According to the patch on env attributes and env setters, how many files were changed in total?
━━━━━ Text passage ━━━━━
From a653aec10d8cb4b82443f818fdde123f06c95f75 Mon Sep 17 00:00:00 2001
From: Francesco Capuano <74058581+fracapuano@users.noreply.github.com>
Date: Wed, 10 Jan 2024 14:46:40 +0100
Subject: [PATCH] Docs: Env attributes should be modified using env setters 
 (#1789)

* add: paragraph on how to modify vec envs attributes via setters (solves
DLR-RM#1573)

* Update vec env doc

* Update callback doc and SB3 version

* Fix indentation

---------

Co-authored-by: Antonin Raffin <antonin.raffin@dlr.de>
---
 docs/guide/callbacks.rst      | 15 ++++---
 docs/guide/vec_envs.rst       | 84 +++++++++++++++++++++++++++++++++++
 docs/misc/changelog.rst       | 35 ++++++++++++++-
 stable_baselines3/version.txt |  2 +-
 4 files changed, 127 insertions(+), 9 deletions(-)

diff --git a/docs/guide/callbacks.rst b/docs/guide/callbacks.rst
index 239966a6f..472f42114 100644
--- a/docs/guide/callbacks.rst
+++ b/docs/guide/callbacks.rst
@@ -29,24 +29,25 @@ You can find two examples of custom callbacks in the documentation: one for savi
 
         :param verbose: Verbosity level: 0 for no output, 1 for info messages, 2 for debug messages
         """
-        def __init__(self, verbose=0):
+        def __init__(self, verbose: int = 0):
             super().__init__(verbose)
             # Those variables will be accessible in the callback
             # (they are defined in the base class)
             # The RL model
             # self.model = None  # type: BaseAlgorithm
             # An alias for self.model.get_env(), the environment used for training
-            # self.training_env = None  # type: Union[gym.Env, VecEnv, None]
+            # self.training_env # type: VecEnv
             # Number of time the callback was called
             # self.n_calls = 0  # type: int
+            # num_timesteps = n_envs * n times env.step() was called
             # self.num_timesteps = 0  # type: int
             # local and global variables
-            # self.locals = None  # type: Dict[str, Any]
-            # self.globals = None  # type: Dict[str, Any]
+            # self.locals = {}  # type: Dict[str, Any]
+            # self.globals = {}  # type: Dict[str, Any]
             # The logger object, used to report things in the terminal
-            # self.logger = None  # stable_baselines3.common.logger
-            # # Sometimes, for event callback, it is useful
-            # # to have access to the parent object
+            # self.logger # type: stable_baselines3.common.logger.Logger
+            # Sometimes, for event callback, it is useful
+            # to have access to the parent object
             # self.parent = None  # type: Optional[BaseCallback]
 
         def _on_training_start(self) -> None:
diff --git a/docs/guide/vec_envs.rst b/docs/guide/vec_envs.rst
index 792fedecb..c04001c7c 100644
--- a/docs/guide/vec_envs.rst
+++ b/docs/guide/vec_envs.rst
@@ -96,6 +96,90 @@ SB3 VecEnv API is actually close to Gym 0.21 API but differs to Gym 0.26+ API:
   ``vec_env.env_method("method_name", args1, args2, kwargs1=kwargs1)`` and ``vec_env.set_attr("attribute_name", new_value)``.
━━━━━ Information provided ━━━━━
Forbidden gap
- LiAsSe2: 1.06 eV
- SnSe0.87S0.1I0.03: 0.93 eV
- ZnSc2Se4: 1.35 eV
- Rb4GeP4Se12: 2.0 eV
- Gd4Ti(SeO)4: 0.38 eV
- La3LuSe6: 1.26 eV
V2GeC is a metallic conductor, and has no energy gap. The energy gap in Cu2ZnSn0.5Ge0.5S4 amounts to approximately 1.94 eV.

Table 5. Bandgap of some solids
Material	E_g (eV)
silver bismuth selenide (AgBiSe2)	0.6
AgAl0.2Ga0.8O2	2.31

When GaSc (BCr type) is measured, the unit cell is a = 4.02 Å, b = 10.21 Å, c = 3.89 Å. When CrSb2 (loellingite) is measured, the unit cell is a = 6.03 Å. When Lu2O3 (Ia-3, D5_3 (bixbyite type)) is measured, the unit cell is a = 10.39 Å. Researchers measured Pb (Fm-3m, fcc, 293 K) and found that its unit cell is a = 4.94 Å.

Experimental results

By experiment, one obtains for CrBr2 a melting point of 842 °C.
By experiment, one obtains for MgCr2O4 (picrochromite) a melting point of 2330 °C.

Values from experiment

## HBr (solid)
Lab-measured results
ferroelectric Curie temperature: 89.7 K

## NH4HSO4 (upper Curie point; ferroelectric only down to 154 K)
Lab-measured results
ferroelectric Curie temperature: 270 K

Experimental results

- Ce2Ni7: magnetic order (measured) ferromagnetic
- YBa2Cu3O6 (tetragonal, moments on Cu2 plane sites): magnetic order (measured) antiferromagnetic
- FeSiO3 (ferrosilite): magnetic order (measured) antiferromagnetic
- CeMg (CsCl type): magnetic order (measured) antiferromagnetic
- Mn3Ge (noncollinear): magnetic order (measured) antiferromagnetic
- UGeTe: magnetic order (measured) antiferromagnetic
- TlYSr2Cu2O7: magnetic order (measured) antiferromagnetic
- Ho0.24Y2.76Fe5O12 (garnet): magnetic order (measured) ferrimagnetic
- CsMnBr3 (120 degree triangular structure): magnetic order (measured) antiferromagnetic
- GdNi (CrB type): magnetic order (measured) ferromagnetic
- DyVO3 (perovskite): magnetic order (measured) antiferromagnetic
- Cd0.5Ni0.5Fe2O4: magnetic order (measured) ferrimagnetic
- CdPdF4 (Pa-3, CaF2 variant): magnetic order (measured) antiferromagnetic
- SmRu4P12 (filled skutterudite, 154Sm-enriched, q = (1,0,0), with octupolar order): magnetic order (measured) antiferromagnetic
- BiCoO3 (P4mm, tetragonal perovskite): magnetic order (measured) antiferromagnetic
- LaMn2Ge2 (I4/mmm, ThCr2Si2 type): magnetic order (measured) ferromagnetic
- NdMnO3 (perovskite, A-type): magnetic order (measured) antiferromagnetic
- Rb2CuCl4(H2O)2 (P42/mnm, K2CuCl4·2H2O type): magnetic order (measured) ferromagnetic
- LaOFeAs: magnetic order (measured) antiferromagnetic
- Y(Co0.85Al0.15)2 (Laves phase, weak itinerant ferromagnet): magnetic order (measured) ferromagnetic
- Ca3CoMnO6 (up-up-down-down collinear chains): magnetic order (measured) antiferromagnetic
- LiMnAs: magnetic order (measured) antiferromagnetic
- Bi2NiMnO6 (B-site ordered double perovskite): magnetic order (measured) ferromagnetic
- NdN: magnetic order (measured) ferromagnetic
- Fe7S8 (monoclinic 4c pyrrhotite, nominal composition, variable stoichiometry): magnetic order (measured) ferrimagnetic
- Pd0.95Gd0.05: magnetic order (measured) ferromagnetic
- Zn0.978Mn0.022O (film): magnetic order (measured) ferromagnetic
- Fe1.2Co0.8P: magnetic order (measured) ferromagnetic
- TbMnO3: magnetic order (measured) antiferromagnetic
- Dy (moment along a-axis): magnetic order (measured) ferromagnetic
- Tb (planar, below helical phase): magnetic order (measured) ferromagnetic
- Fe0.7Al0.3 (powder, bcc, mechanically alloyed, disordered, nanocrystalline, 298 K): magnetic order (measured) ferromagnetic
Laboratory data

composition, source, linear thermal expansion coefficient [10⁻⁶/K]
Si (150 K), measured, 0.5
Cr (polycrystal), measured, 6.8
"Pu (ε, 800 K)", measured, 26
"BeO (average over axes, (2a+c)/3, 301 to 525 K)", measured, 6.8
"Ta0.901W0.099 (well-annealed alloy, provisional values, 2200 K)", measured, 9.4
"Ti (polycrystal, commercial purity, ASTM grade 1, 273 to 573 K)", measured, 9.2
LiH (100 K), measured, 7.6
Cu0.972Sn0.028 (772 K), measured, 20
━━━━━
Written solution: 4 files